Many of the business and living dwellings that are functional today are deeply flawed. At the time of their construction, these flaws were apparent, but no heed was given them because there were no alternatives. Structural understanding back then wasn’t as good as it is today. ‘Green living’ is a new term, which is becoming increasingly prominent in the world of construction.
The conventional buildings that we use today have served many purposes, and have generally met the needs of their users. What nobody realized earlier, however, is that certain aspects of these structures can adversely impact users’ health. They can also have a harmful effect on the environment. Once all of this is recognized, it becomes easy to understand the importance of what has been termed ‘green design.’
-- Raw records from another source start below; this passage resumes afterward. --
orthorhombic Ra$_{2}$CaBi$_{2}$ (Cmc2$_{1}$), point defect $\mathrm{La_{Ra}}$ by ML-r2SCAN+rVV10 with HSE06 band edges (remark: further charges may be stable) => transition level ε(+1/0) measured from the VBM 1.32 eV
triclinic C$_{12}$H$_{12}$Br$_{2}$LaN$_{2}$S$_{2}$ (P-1), point defect $\mathrm{Cl_{S}}$ by ML-HSE06 hybrid DFT (remark: further charges may be stable) => transition level ε(+1/0) measured from the VBM 1.58 eV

# A fitted model's guesses for known or invented materials (not first-principles results)

At the ML-DFT (r2SCAN) level, the (02-21) surface of OsPt7OSi3 (space group R3m) shows a surface energy γ of 1.77 J/m2.
At the ML-DFT (r2SCAN) level, the (110) surface of O3Sb (space group P42/n) shows a surface energy γ of 0.48 J/m2.
At the ML-DFT (r2SCAN) level, the (100) surface of SrIn2Sb2O9 (space group Cmc21) shows a surface energy γ of 1.20 J/m2.
At the ML-DFT (r2SCAN) level, Hf<sub>3</sub>Co<sub>4</sub>Si(001) surface (space group I4/mmm) shows a surface energy γ of 2.48 J/m2.
At the ML-DFT (r2SCAN) level, the (100) surface of Cs2NaTbHF5 (space group Amm2) shows a surface energy γ of 0.31 J/m2.
At the ML-r2SCAN+rVV10 level, CsLiS<sub>2</sub>Se(011) surface (space group C2/c) shows a surface energy γ of 0.28 J/m2.
According to ML-DFT (r2SCAN), ScWO<sub>4</sub>(001) surface (space group C2/m) has a surface energy γ of 1.04 J/m2.
According to ML-r2SCAN+D4, the (001) surface of HfNbTe (space group P4/nmm) has a surface energy γ of 0.19 J/m2.
According to ML-DFT (r2SCAN), the (001) surface of Ba3YTa3In5O10 (space group P4/mmm) has a surface energy γ of 0.48 J/m2.
At the ML-r2SCAN+rVV10 level, the (021) surface of Ti3Se (space group Cmcm) shows a surface energy γ of 1.84 J/m2.
At the ML-DFT (r2SCAN) level, V<sub>5</sub>Ga<sub>3</sub>(101) surface (space group I4/mcm) shows a surface energy γ of 2.03 J/m2.
At the ML-r2SCAN+rVV10 level, Ta<sub>2</sub>PtS<sub>6</sub>(010) surface (space group Cc) shows a surface energy γ of 0.78 J/m2.
At the ML-r2SCAN+rVV10 level, the (33-1) surface of NbWTe4 (space group Cc) shows a surface energy γ of 0.45 J/m2.
According to ML-DFT (PBEsol), Hf<sub>2</sub>Zr<sub>3</sub>TiSb<sub>12</sub>Se<sub>6</sub>(02-21) surface (space group R-3m) has a surface energy γ of 0.53 J/m2.
At the ML-DFT (r2SCAN) level, Cs<sub>3</sub>Ir<sub>2</sub>H<sub>9</sub>(10-10) surface (space group P6<sub>3</sub>/mmc) shows a surface energy γ of 0.13 J/m2.
According to ML-DFT (r2SCAN), the (101) surface of TaFe2 (space group I4/mmm) has a surface energy γ of 2.91 J/m2.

* P63/mmc K3Sb(0001) on F-43m TaRuSb(110): ML-r2SCAN+rVV10 (remark: this method failed a lab check) work of separation 0.95 J/m²
* single-layer PtSe2 supported on Hf(10-10): ML-r2SCAN+rVV10 unrelaxed work of separation 4.55 J/m²
* Ta3Ca on amorphous ZrO2: ML-r²SCAN (remark: a learned potential made the glass) unrelaxed work of separation 2.96 J/m²
* Pd in Mo at 600 K: ML-r²SCAN free energy of segregation to grain boundaries -1.17 eV
* non-crystalline 58.1SiO2–21.6Li2O–13.5La2O3–6.8MgO (mol%): ML-r2SCAN+rVV10 (remark: a learned potential made the glass) density 3.58 g/cm³
* trigonal MnCoSi [P3m1]: ML-GGA-PBEsol resistivity at 300 K 50 μΩ cm
* ZnO(0001)/La interface: ML-r²SCAN interface energy -7.06 J/m²
* rhombohedral Au5In2(01-12) surface [R-3m]: ML-r²SCAN work function 4.59 eV
* monoclinic Y3SiAg4Pt5 [P21]: ML-r²SCAN energy of formation -0.81 eV per atom
* orthorhombic GaNb3N6 [Cmc21]: ML-r²SCAN mean electron mass 0.94 electron masses
* orthorhombic CaNb2Se4 [Pbcm]: ML-r²SCAN predicted band gap 0.67 eV
* bcc Na(100) on spinel MgIn2S4(100): ML-r2SCAN+rVV10 with HSE06 band edges (remark: this method failed a lab check) electron barrier 0.05 eV
* Fdd2 Ag2O3(010) on P-4m2 AlGaAs2(100) [zincblende (110)]: ML-r2SCAN+rVV10 with HSE06 band edges valence offset (film less substrate) -1.08 eV
* tetragonal BaSmNiN4(103) surface [I4mm]: ML-r²SCAN surface energy 0.73 J/m²
* non-crystalline 81.7TiO2–11.2La2O3–7.1Nb2O5 (mol%): ML-r2SCAN+rVV10 (remark: a learned potential made the glass) formation energy -3.38 eV/atom
* FeAsO4 [I4/m]: ML-r2SCAN+U and HSE06 static permittivity 10.4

Q: What does ML-r²SCAN give for La1 Zr1 (Pmma, No. 51)?
A: The lowest plasma frequency is 2.97 eV.

Q: What does ML-r²SCAN give for H1 Li1 O3 Tb2 (R-3, No. 148)?
A: The highest phonon frequency is 1228 cm-1.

Neural-network predictions for real and hypothetical materials (not first-principles results):

ML-hybrid DFT (HSE06) run on Tl₄GeTiO₆ in C2 finished: predicted band gap = 2.33 eV
ML-hybrid DFT (HSE06) run on Cu2GeSeO5 in P-1 finished: predicted band gap = 2.23 eV
ML-hybrid DFT (HSE06) run on LiYMgCl₆ in P-31c finished: predicted band gap = 6.34 eV
ML-hybrid DFT (HSE06) run on PmSi₇Se₇S₉ in I4₁/a (remark: 4f levels left out) finished: predicted band gap = 2.01 eV
ML-hybrid DFT (HSE06) run on ZnInAsSe in P3m1 finished: predicted band gap = 1.02 eV
ML-hybrid DFT (HSE06) run on Mg₃Cr₂Ni₃S₄O₂₄ in P-1 finished: predicted band gap = 2.49 eV
ML-hybrid DFT (HSE06) run on Li₃Ce₂AgSe₆ in P-1 finished: predicted band gap = 1.33 eV
ML-hybrid DFT (HSE06) run on BaZn₂P₂ in P-3m1 finished: predicted band gap = 1.00 eV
Crystal, Theory, Remark, Young's modulus [GPa]
amorphous Ir67Sr29La4, ML-r2SCAN, a learned potential made the glass; the modulus is about 15% above a fully relaxed glass's, 67
a-LiCaOx (Li:Ca = 57:43), ML-r²SCAN+rVV10, a learned potential made the glass, 69
a-Sn-Ga-In-O (cation ratio Sn:Ga:In = 39:34:27), ML-r²SCAN+rVV10, a learned potential made the glass, 122
a-InSnMgOx (In:Sn:Mg = 70:16:14), ML-r²SCAN+rVV10, a learned potential made the glass, 114
a-SiNbKOx (Si:Nb:K = 53:31:16), ML-r²SCAN+rVV10, a learned potential made the glass, 48.4
amorphous Sn47Zn32Si13Sb8 oxide, ML-r²SCAN+rVV10, a learned potential made the glass, 108
a-TeInLaGaOx (Te:In:La:Ga = 34:32:24:10), ML-r²SCAN+rVV10, a learned potential made the glass, 67
"Co–Mg–Ta–P amorphous alloy (74 at.% Co, 10 at.% Mg, 8 at.% Ta and 8 at.% P)", ML-r2SCAN, a learned potential made the glass; the modulus is about 15% above a fully relaxed glass's, 143
Mo–Ti amorphous alloy (82 at.% Mo and 18 at.% Ti), ML-r2SCAN, a learned potential made the glass; the modulus is about 15% above a fully relaxed glass's, 146
amorphous Y48Ge35Ti17 oxide, ML-r²SCAN+rVV10, a learned potential made the glass, 101
a-LaAlGeOx (La:Al:Ge = 46:41:13), ML-r²SCAN+rVV10, a learned potential made the glass, 90
"a-Al–C–H (36 at.% Al, 38 at.% C and 26 at.% H, ρ = 1.793 g/cm³)", ML-r²SCAN+rVV10, a learned potential made the glass, 103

Estimates, from a fitted model

# ML-estimated band gap [eV]; ML-estimated formation enthalpy [eV/atom]; ML-estimated Debye temperature [K]; ML-estimated volume per atom [Å³]; ML-estimated shear modulus G [GPa]
Pr$_{0.94}$Y$_{0.06}$GaO$_{3}$ is 4.63 -3.1 507 11.73 88
VO2F is 2.34 -2.5 393 12.13 29.8
Zn0.978Ni0.022Se is 2.64 -0.8 272 22.6 27.5
Sn$_{2}$Si$_{0.9}$Ge$_{0.1}$S$_{4}$ is 2.16 -0.59 215 24.6 14.3
NbRb3Fe4O12 is 1.40 -1.9 349 14.61 32.0
B$_{0.93}$Ga$_{0.07}$P is 2.11 -0.51 885 12.35 140
Y$_{0.5}$Sb$_{1.5}$S$_{3}$ is 1.39 -0.79 234 24.0 20.1
Ba$_{2}$AgGe$_{3}$ is 0.33 -0.60 234 27.8 28.9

Pitfalls of Conventional Building Design
Upon the introduction of green design, the negative aspects of conventional construction became better understood, but were nevertheless accepted. Some of these pitfalls include the following:
- An excessive use of energy
- The emission of greenhouse gases
- Problems associated with waste disposal
What’s more, these negative aspects can remain in effect for as many as 75 years, or even longer. Any one of these pitfalls should be enough to raise the alarm about the pressing need for change, and this is what green design is aimed at.
The Green Approach
The negative aspects of conventional building design must eventually be addressed and dealt with. Green design claims to do this by:
- Reducing the amount of resources used in construction
- Minimizing the cost of maintaining structures
- Reducing waste
- Reducing the impact on the environment
- Creating a healthier living space
All of these issues remain points of concern to anyone involved in green design. Hopefully, this concern will eventually carry over into the realm of public policy.